### Document extract
——

FW: [R] Newbie struggling with "factors"
Warnes, Gregory R
gregory_r_warnes at groton.pfizer.com
Fri Mar 29 17:56:38 CET 2002
Hint #1, to do any useful transformations on your variables you will
probably need to convert them temporarily into character variables (aka
strings). Do that with
as.character(n$OSUSE)
Probably your will want to convert each of the variables that are in this
format into a set of numeric variables. Something like this:
n <- data.frame(OSUSE = c("1","1,3","1,2,3"))
n$OSUSE.Windows <- sapply( strsplit(n$OSUSE, ",") , function(X) (
"1" %in% X ) )
n$OSUSE.Macintosh <- sapply( strsplit(n$OSUSE, ",") , function(X) (
"2" %in% X ) )
n$OSUSE.Unix <- sapply( strsplit(n$OSUSE, ",") , function(X) (
"3" %in% X ) )
Alternatively, if you often have variables like this, you might consider
creating a new object type that extends factor and that includes the
operations that you need.

——

According to the mailing list message on factors, into what kind of variables will you probably need to convert your variables temporarily in order to do any useful transformations on them?

### Data shown
——

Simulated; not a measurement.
{"formula": "HfSe3", "space_group": "P2_1/m", "property": "point defect", "of": {"defect": "Br on Se's site", "site": ["Se", "2e", 0.7372, 0.25, 0.4469]}, "method": {"name": "HSE06 supercell at one k-point, with the atoms held where r²SCAN+rVV10 left them after a search in PBEsol, and corrected for its size", "program": "VASP 6.6.1, with our DFT code for the band gap and the permittivities, and pydefect 0.10.1 for the correction", "known_error": "Twenty donors' levels were 0.13 eV from measured ones on average, but the eight deeper than 0.1 eV were 0.3 off and the worst 1.2."}, "notes": ["A DX centre isn't ruled out, since the search has missed that deep state of charge −1 in other such donors. Only the nearest neighbours are listed, so longer bonds may be left out.", "A shallow level's depth isn't the hybrid's own, since the model takes its mass and permittivity from the study in r²SCAN.", "The remaining notes are on the crystal's structure and ground state.", "With spin–orbit coupling a gap in r²SCAN+rVV10 is usually too narrow, so it needn't be nearer the real one than the gap without."], "caution": "Some of these results are doubtful; see the notes after them.", "values": {"host_band_gap_eV": 0.94, "stable_charges": [1, 0], "transition_levels": [{"charges": "+1/0", "above_valence_band_eV": 0.9, "below_conduction_band_eV": 0.04, "kind": "shallow donor"}]}, "structure": {"cell": {"a": 5.404, "b": 3.726, "c": 9.464, "beta": 97.66}, "sites": [["Hf", "2e", 0.214, 0.25, 0.3435], ["Se", "2e", 0.047, 0.25, 0.8259], ["Se", "2e", 0.6117, 0.25, 0.8307], ["Se", "2e", 0.7372, 0.25, 0.4469]], "relaxed_in": "r²SCAN+rVV10", "starting_structure": "a calculated one from the Materials Project"}, "ground_state": {"method": "r²SCAN+rVV10", "program": "our DFT code", "energy_above_hull_meV_per_atom": 0, "magnetic_order": "none"}, "notes_on_the_results": {"notes": ["Charges from +1 to −1 were calculated, in a supercell of 48 atoms whose images lie 10.3 Å apart. There, at one mean-value k-point, away from Γ, VASP relaxed ten defect structures with PBEsol, and then, with r²SCAN+rVV10, the best at each charge that the defect held. A relaxation stops, often at its first step in the second functional, once it is predicted to gain under 4 meV more in the first or 8 meV in the second, and that gain is counted. One that runs out of steps may have up to 50 meV left. The size correction (after Kumagai and Oba) uses a static permittivity of 6.7 to 16.5 by axis. Of three sites it is on the one that is lowest at a charge of +1, by 0.71 and 0.72 eV in PBEsol. Its other charges were started only there, and on another site its levels may differ.", "VASP then ran HSE06 on two of the defect's structures and on the perfect cell, with the atoms held. Those are the states that were stable in r²SCAN or might become so, and the hybrid hasn't tested any other charge. The valence-band top is the perfect cell's highest level, moved by r²SCAN's step from its k-point to the true top, and the gap of 0.9 eV is HSE06's by our DFT code. These values leave out spin–orbit coupling, which narrows the ground state's gap by 0.11 eV.", "As the Fermi level rises through the gap, the defect's charge goes from +1 to 0. (+1/0) is shallow: no deeper state of its electron was found, and a hydrogen-like model with a calculated band mass of 0.42 free-electron masses binds it by roughly 0.041 eV. No negative state was found to be stable in the gap.", "Counting from the valence-band top, the study from r²SCAN+rVV10's energies, in the same gap, has (+1/0) shallow, about 0.041 eV from the conduction-band bottom by a hydrogen-like model.", "At a charge of +1, it has 4 Hf at 2.78 to 2.97 Å, where Se had 4 Hf at 2.71 to 2.88 Å.", "In HSE06 some of the charge is in a band at a charge of 0, so that state is left out.", "These further numbers aren't settled. A state at a charge of 0 isn't counted, since some of the charge is in a band. If it is counted, then by HSE06's own states, at +1 and 0, (+1/0) lies 0.60 eV inside the conduction band. The energy of so spread an electron depends on the cell. At its one k-point, the perfect crystal's lowest empty level lies 0.92 eV above the conduction-band bottom, and the electron gains up to 0.12 eV by exchange with itself.", "The remaining notes are on the crystal's structure and ground state.", "At its size, the gap in r²SCAN+rVV10 is typically 20 to 40% too narrow, by our tests, and can be under half the real one."]}, "run_times": {"this_property": ["Our DFT code, r²SCAN single point, 2 runs (8 atoms): 7 s (48 k-points) and 14 s (210 k-points) on 4 vCPUs (AMD EPYC).", "Our DFT code, r²SCAN single point with band energies (8 atoms, 126 k-points, bands at 191 k-points): 7 s on 16 vCPUs (AMD EPYC).", "Our DFT code, r²SCAN single point with band energies, 3 runs (8 atoms): from 10 s (126 k-points, bands at 19 k-points) to 12 s (126 k-points, bands at 24 k-points) on 4 vCPUs (AMD EPYC), summing to 33 s.", "Our DFT code, HSE06 single point with band energies (8 atoms, 80 k-points, bands at 4 k-points): 2.0 min on 16 vCPUs (Intel Xeon).", "Our DFT code, r²SCAN DFPT Γ-point phonons, permittivity and Born charges with their ground state (8 atoms, 126 k-points, 840-point k-mesh for the density and further k-points of its own for the field's response): 11 min on 16 vCPUs (AMD EPYC).", "pydefect, finite-size charge corrections, 10 runs: 2 to 3 s each on 4 vCPUs, summing to 21 s.", "Its runs, timed or not, include those on the perfect crystal, and the semilocal search for the defect's structures."]}}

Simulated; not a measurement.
{"material": "amorphous SiO₂/largely crystalline HfO₂ with an oxide layer of 75% W and 25% Ge", "family": "dipole layers between amorphous silica and largely crystalline hafnia", "design": {"dopant": "W", "codopant": "Ge", "share": 25}, "added_cations_1e14_per_cm2": {"Ge": 1.81, "W": 5.44}, "method": "Learned potentials made this structure. NEP89 quenched the two films, and PET-MAD relaxed them, and then, with every mass set to 25 u, melted the middle of the stack at 5000 K, held it at 3200 K for 4.5 ps, cooled it to 1400 K in 9 ps and then to 100 K, and relaxed it. r²SCAN at 500 eV (PAW, Γ point, dipole correction) then relaxed it for up to 12 steps, towards 0.12 eV/Å. Atoms tagged 0 stayed where the potentials put them, and those tagged 2 moved as one body. The undoped stacks' and crystalline oxides' values were calculated beforehand in the DFT code, with the same PAW files. A threshold shift is the vacuum step of a blank, which is the same stack with a layer of HfO₂, less this stack's.", "check_against_measurements": "This method missed its check: for six elements, differences between mean shifts were 0.32 V off, where 0.25 was allowed and predicting no change gives 0.44. That supports a large change's direction, and not its size. The other quantities are unchecked. No measured shift was compared for Ge. No measured shift was compared for W.", "limits": "There is no silicon channel, gate metal or fixed charge, and the layer was put at the interface by hand. The potentials have no explicit long-range electrostatics. PET-MAD's energies favour large dipoles more than r²SCAN's do, so it probably exaggerates differences between layers. The slab's free faces can set its gap. The melt's height is fixed by an assumed volume for each oxide, which the added thickness mostly repeats.", "note": "This is one small glass. Its step scatters from glass to glass by 0.6 to 1.2 V, depending on the layer, so only the mean of many is a prediction. A state's shares are as the DFT code divides it among the atoms, and another division would give other shares.", "zero_of_the_shifts": "The blank only adds HfO₂ to HfO₂, which should shift nothing, yet its vacuum step lies 0.26 ± 0.05 V from that of the stack with no layer, for an unknown cause. So the zero of these shifts is unsure by about that much, and those from the blank were mostly more negative than the measured ones.", "threshold_shift_of_all_cells_V": {"mean": -0.291, "standard_error": 0.09, "cells": 120, "mean_from_the_stack_with_no_layer": -0.028}, "left_out_of_the_mean_because": "the gap was under 0.2 eV", "r2SCAN": {"vacuum_step_hafnia_less_silica_eV": -3.937, "slab_gap_eV": 0.031, "highest_filled_state_shares": {"O": 0.94, "Si": 0.05, "Hf": 0.0, "W": 0.0, "Ge": 0.0}, "lowest_empty_state_shares": {"O": 0.35, "Si": 0.0, "Hf": 0.06, "W": 0.59, "Ge": 0.0}, "threshold_shift_V": 2.041, "largest_force_left_eV_per_angstrom": 0.371, "dopants": {"Ge": {"effective_coordination_number": 4.16, "oxygen_bond_angstrom": 1.79, "share_of_its_oxygens_on_Si": 0.22, "share_of_its_oxygens_on_Hf": 0.78}, "W": {"effective_coordination_number": 4.57, "oxygen_bond_angstrom": 1.847, "share_of_its_oxygens_on_Si": 0.0, "share_of_its_oxygens_on_Hf": 0.76}}, "Si_O_Si_bridges": 44, "oxygens_on_one_Si": 8, "O_O_bonds": 0}, "structure_from_the_learned_potentials": {"cell_angstrom": [10.5, 10.5, 30.0], "elements": "O O O O Si Si O Si Si Si Si O O Si O O O O Si O O O Si O O O Si Si O Si Si Si Si O O O O Si O O O Si O Si O O O O Si O O O O O O Si Si O Si O O O O O Si O O O O Si O O Hf O O O O O O O O O O O O O O Hf O Hf O Hf O O Hf O O O O O Hf Hf O Hf O O O O O Hf O Hf Hf Hf O Hf O Hf O Hf O O O O O O Hf Hf Hf O Hf O O O Hf Hf Hf O O O O Hf Hf O W W O O O O O O O W O O O O W W O O O O Ge O W O O O Ge O O O", "tags": "111001101011111101001001001001000101011101111011100000110100111010100101112111121122211222112212121121212222222112221212121211122212112121121112111111111111111111111111111111", "positions_angstrom": [[1.402, 5.011, 11.04], [0.574, 6.901, 13.39], [1.401, 4.372, 13.673], [1.158, 9.436, 7.093], [10.282, 9.322, 7.899], [6.978, 6.223, 12.378], [3.224, 0.4, 12.345], [3.871, 9.848, 6.407], [1.074, 3.901, 12.162], [7.702, 5.45, 6.358], [3.684, 0.283, 9.232], [3.89, 6.944, 10.409], [0.713, 6.998, 9.42], [7.753, 8.783, 13.808], [4.496, 8.561, 12.46], [10.024, 3.433, 12.04], [6.388, 6.367, 6.159], [0.467, 0.566, 11.624], [8.786, 3.986, 8.751], [4.925, 8.612, 6.237], [10.269, 4.493, 9.06], [4.45, 1.598, 8.728], [5.206, 7.167, 6.92], [8.408, 0.232, 10.9], [5.641, 7.363, 8.485], [8.546, 9.056, 5.319], [3.397, 7.487, 11.823], [4.771, 2.083, 7.215], [7.656, 3.997, 5.624], [1.027, 5.454, 9.495], [1.164, 9.407, 5.481], [3.706, 4.853, 7.815], [9.131, 0.048, 5.722], [4.855, 4.948, 9.001], [3.899, 6.18, 6.88], [8.097, 3.568, 10.157], [9.299, 10.493, 7.352], [8.458, 3.56, 11.744], [5.964, 0.337, 12.242], [7.756, 7.62, 12.685], [9.624, 7.906, 7.438], [9.905, 10.074, 10.888], [3.277, 6.355, 12.958], [7.539, 0.699, 12.201], [4.568, 9.955, 10.29], [0.422, 7.996, 5.073], [2.33, 0.804, 9.918], [5.922, 6.095, 13.648], [5.23, 6.369, 9.706], [3.931, 3.467, 6.983], [6.352, 2.299, 7.083], [4.395, 0.877, 6.172], [0.125, 0.099, 5.015], [2.744, 9.601, 5.222], [8.189, 10.281, 13.404], [2.0, 1.08, 11.475], [9.46, 7.758, 5.803], [9.907, 8.693, 11.737], [7.792, 2.586, 6.429], [8.871, 6.288, 5.582], [7.915, 4.922, 12.445], [7.705, 2.283, 12.418], [6.326, 6.264, 10.9], [8.246, 1.367, 5.44], [4.571, 10.106, 11.893], [8.867, 2.793, 7.64], [2.023, 2.624, 11.87], [2.251, 5.004, 8.514], [7.91, 5.144, 7.964], [0.704, 8.279, 12.588], [3.472, 9.816, 7.995], [10.415, 9.707, 9.434], [0.196, 9.545, 15.502], [10.295, 7.399, 19.352], [1.521, 9.463, 24.982], [1.647, 0.247, 16.257], [1.148, 7.681, 15.898], [9.14, 4.674, 19.187], [3.487, 6.017, 21.266], [6.764, 5.965, 24.985], [5.219, 8.336, 19.07], [9.383, 0.644, 16.035], [1.836, 7.713, 23.165], [9.579, 9.468, 24.932], [9.575, 5.972, 24.939], [3.885, 5.972, 18.179], [6.604, 4.374, 19.599], [5.616, 0.716, 24.553], [4.366, 4.223, 22.972], [8.208, 5.969, 23.463], [5.884, 9.436, 21.234], [4.472, 7.821, 20.909], [4.366, 0.716, 22.967], [7.092, 4.218, 23.169], [2.03, 6.048, 14.417], [7.091, 0.717, 23.169], [0.801, 6.036, 21.411], [4.322, 5.975, 24.93], [8.63, 5.904, 21.318], [1.35, 4.052, 19.488], [5.62, 4.217, 24.556], [4.58, 0.607, 20.831], [7.09, 7.717, 23.171], [4.812, 4.477, 20.858], [1.839, 0.716, 23.165], [9.618, 0.717, 22.979], [9.578, 2.467, 24.934], [6.765, 9.467, 24.985], [1.836, 4.219, 23.159], [2.954, 9.465, 23.449], [4.323, 9.468, 24.922], [9.96, 0.67, 20.821], [4.223, 7.877, 17.41], [0.373, 0.715, 24.56], [9.617, 4.219, 22.98], [5.616, 7.716, 24.557], [8.475, 2.39, 21.273], [0.374, 4.216, 24.56], [1.263, 5.7, 17.785], [0.371, 7.714, 24.563], [0.719, 9.68, 21.177], [1.52, 5.962, 24.983], [8.637, 9.326, 21.155], [1.521, 2.469, 24.976], [6.236, 8.862, 14.398], [3.048, 2.148, 21.279], [7.187, 2.366, 19.807], [2.956, 5.967, 23.452], [8.206, 9.467, 23.461], [4.323, 2.468, 24.921], [10.305, 4.469, 20.956], [6.765, 2.467, 24.98], [9.932, 8.822, 17.346], [3.338, 9.457, 21.275], [8.208, 2.467, 23.459], [0.024, 7.891, 21.22], [2.955, 2.468, 23.447], [6.086, 0.68, 19.358], [5.587, 2.508, 21.057], [9.618, 7.714, 22.979], [5.998, 7.329, 16.419], [7.985, 7.559, 16.863], [7.164, 9.4, 19.685], [4.365, 7.715, 22.969], [0.687, 7.492, 17.763], [2.712, 4.603, 17.835], [9.575, 6.312, 17.098], [0.546, 2.487, 21.136], [4.037, 1.835, 15.988], [7.651, 7.313, 18.961], [2.022, 8.307, 11.646], [3.414, 1.001, 19.073], [4.114, 9.858, 17.033], [3.139, 0.893, 17.065], [6.716, 1.154, 16.044], [2.908, 4.677, 16.083], [7.512, 5.236, 16.527], [3.764, 3.733, 19.294], [7.989, 0.808, 17.096], [8.902, 4.457, 17.298], [2.283, 8.146, 18.307], [3.732, 7.342, 15.36], [10.05, 3.757, 16.249], [7.456, 9.526, 17.525], [7.458, 5.896, 20.014], [0.86, 9.445, 13.727], [1.984, 2.306, 19.737], [8.044, 2.659, 17.815], [8.741, 8.396, 15.083], [0.802, 1.033, 19.227], [5.335, 7.378, 14.66], [8.527, 0.611, 19.239], [2.231, 2.643, 17.724], [5.965, 6.286, 20.942]]}, "structure_after_r2SCAN": {"cell_angstrom": [10.5, 10.5, 30.0], "elements": "O O O O Si Si O Si Si Si Si O O Si O O O O Si O O O Si O O O Si Si O Si Si Si Si O O O O Si O O O Si O Si O O O O Si O O O O O O Si Si O Si O O O O O Si O O O O Si O O Hf O O O O O O O O O O O O O O Hf O Hf O Hf O O Hf O O O O O Hf Hf O Hf O O O O O Hf O Hf Hf Hf O Hf O Hf O Hf O O O O O O Hf Hf Hf O Hf O O O Hf Hf Hf O O O O Hf Hf O W W O O O O O O O W O O O O W W O O O O Ge O W O O O Ge O O O", "tags": "111001101011111101001001001001000101011101111011100000110100111010100101112111121122211222112212121121212222222112221212121211122212112121121112111111111111111111111111111111", "positions_angstrom": [[1.471, 4.892, 11.051], [0.538, 6.687, 13.236], [1.499, 4.192, 13.683], [1.158, 9.436, 7.093], [10.282, 9.322, 7.899], [6.912, 6.042, 12.394], [3.219, 0.329, 12.37], [3.871, 9.848, 6.407], [1.101, 3.777, 12.138], [7.702, 5.45, 6.358], [3.702, 0.279, 9.225], [3.852, 6.95, 10.405], [0.748, 6.967, 9.594], [7.557, 8.516, 14.004], [4.549, 8.562, 12.384], [10.037, 3.382, 12.076], [6.388, 6.367, 6.159], [0.473, 0.37, 11.706], [8.786, 3.986, 8.751], [4.925, 8.612, 6.237], [10.261, 4.495, 9.1], [4.45, 1.598, 8.728], [5.206, 7.167, 6.92], [8.377, 0.068, 11.07], [5.641, 7.363, 8.485], [8.546, 9.056, 5.319], [3.41, 7.531, 11.821], [4.771, 2.083, 7.215], [7.656, 3.997, 5.624], [1.046, 5.43, 9.53], [1.164, 9.407, 5.481], [3.706, 4.853, 7.815], [9.131, 0.048, 5.722], [4.842, 4.947, 9.011], [3.899, 6.18, 6.88], [8.128, 3.464, 10.163], [9.299, 10.493, 7.352], [8.47, 3.42, 11.752], [5.943, 0.333, 12.38], [7.655, 7.428, 12.82], [9.624, 7.906, 7.438], [9.874, 9.944, 10.923], [3.324, 6.439, 13.014], [7.54, 0.544, 12.374], [4.646, 10.035, 10.294], [0.422, 7.996, 5.073], [2.317, 0.689, 9.928], [5.875, 5.768, 13.671], [5.2, 6.372, 9.702], [3.931, 3.467, 6.983], [6.352, 2.299, 7.083], [4.395, 0.877, 6.172], [0.125, 0.099, 5.015], [2.744, 9.601, 5.222], [8.015, 10.02, 13.615], [1.98, 0.938, 11.482], [9.46, 7.758, 5.803], [9.839, 8.539, 11.726], [7.792, 2.586, 6.429], [8.871, 6.288, 5.582], [7.875, 4.768, 12.436], [7.817, 2.128, 12.524], [6.264, 6.206, 10.931], [8.246, 1.367, 5.44], [4.594, 10.11, 11.896], [8.867, 2.793, 7.64], [1.994, 2.482, 11.847], [2.251, 5.004, 8.514], [7.91, 5.144, 7.964], [0.627, 8.148, 12.574], [3.472, 9.816, 7.995], [10.361, 9.676, 9.45], [0.009, 8.944, 15.694], [10.618, 6.421, 19.44], [1.626, 8.752, 25.239], [1.499, -0.537, 16.653], [0.991, 7.093, 15.872], [9.067, 3.967, 19.424], [3.538, 5.3, 21.556], [6.869, 5.253, 25.242], [5.28, 7.636, 19.335], [9.268, -0.008, 16.424], [1.941, 7.001, 23.422], [9.684, 8.756, 25.19], [9.68, 5.26, 25.197], [3.998, 5.337, 18.545], [6.594, 3.63, 19.884], [5.721, 0.004, 24.811], [4.471, 3.511, 23.229], [8.313, 5.257, 23.72], [5.908, 8.764, 21.486], [4.516, 7.102, 21.156], [4.471, 0.004, 23.224], [7.197, 3.506, 23.426], [1.964, 5.939, 14.3], [7.196, 0.005, 23.426], [0.746, 5.338, 21.722], [4.427, 5.264, 25.187], [8.665, 5.258, 21.54], [1.312, 3.426, 19.732], [5.725, 3.505, 24.814], [4.598, -0.083, 21.05], [7.195, 7.005, 23.429], [4.854, 3.771, 21.123], [1.944, 0.004, 23.422], [9.723, 0.005, 23.236], [9.683, 1.755, 25.191], [6.87, 8.755, 25.242], [1.942, 3.507, 23.416], [3.059, 8.753, 23.706], [4.428, 8.756, 25.179], [10.053, -0.031, 21.052], [4.299, 7.204, 17.63], [0.478, 0.003, 24.817], [9.722, 3.507, 23.237], [5.721, 7.004, 24.815], [8.578, 1.738, 21.549], [0.479, 3.504, 24.818], [1.603, 4.877, 17.331], [0.476, 7.002, 24.82], [0.681, 8.862, 21.288], [1.625, 5.25, 25.24], [8.637, 8.512, 21.405], [1.626, 1.757, 25.233], [6.026, 8.491, 14.581], [3.113, 1.524, 21.55], [7.232, 1.65, 20.124], [3.062, 5.255, 23.709], [8.311, 8.755, 23.718], [4.428, 1.756, 25.178], [10.316, 3.759, 21.176], [6.87, 1.755, 25.238], [9.893, 7.93, 17.524], [3.383, 8.749, 21.537], [8.313, 1.755, 23.717], [-0.148, 7.115, 21.311], [3.06, 1.756, 23.704], [6.12, -0.013, 19.573], [5.647, 1.776, 21.358], [9.724, 7.002, 23.236], [6.032, 6.781, 16.527], [8.021, 6.847, 17.049], [7.171, 8.671, 19.943], [4.47, 7.003, 23.226], [0.724, 6.574, 17.738], [3.058, 3.864, 17.922], [9.611, 5.466, 17.204], [0.632, 1.8, 21.444], [3.801, 0.951, 16.062], [7.747, 6.595, 19.18], [2.012, 8.334, 11.768], [3.407, 0.366, 19.362], [4.067, 9.185, 17.411], [3.011, 0.168, 17.322], [6.582, 0.398, 16.282], [3.913, 3.587, 16.489], [7.381, 4.638, 16.866], [3.782, 3.026, 19.581], [7.81, 0.113, 17.402], [8.768, 3.7, 17.483], [2.296, 7.306, 18.224], [3.712, 6.725, 15.59], [9.718, 2.89, 16.333], [7.446, 8.798, 17.822], [7.512, 5.148, 20.197], [0.619, 9.128, 13.911], [2.018, 1.723, 20.011], [7.886, 1.948, 18.111], [8.528, 7.977, 15.28], [0.84, 0.434, 19.476], [5.283, 6.917, 14.811], [8.554, -0.1, 19.591], [2.277, 1.989, 17.96], [6.018, 5.584, 21.149]]}, "run_times": ["melt and quench of 2 cells with the learned potential PET-MAD, 64 runs (174 atoms): 2,269 to 6,109 s each on 4 vCPUs (AMD EPYC, Intel Xeon).", "r²SCAN relaxation, 127 runs (174 atoms): 127 to 1,361 s each on 16 vCPUs (AMD EPYC, Intel Xeon).", "HSE06 single point, 4 runs (174 atoms): 421 to 807 s each on 16 vCPUs (AMD EPYC, Intel Xeon)."]}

——

### Written answer
Character variables (aka strings).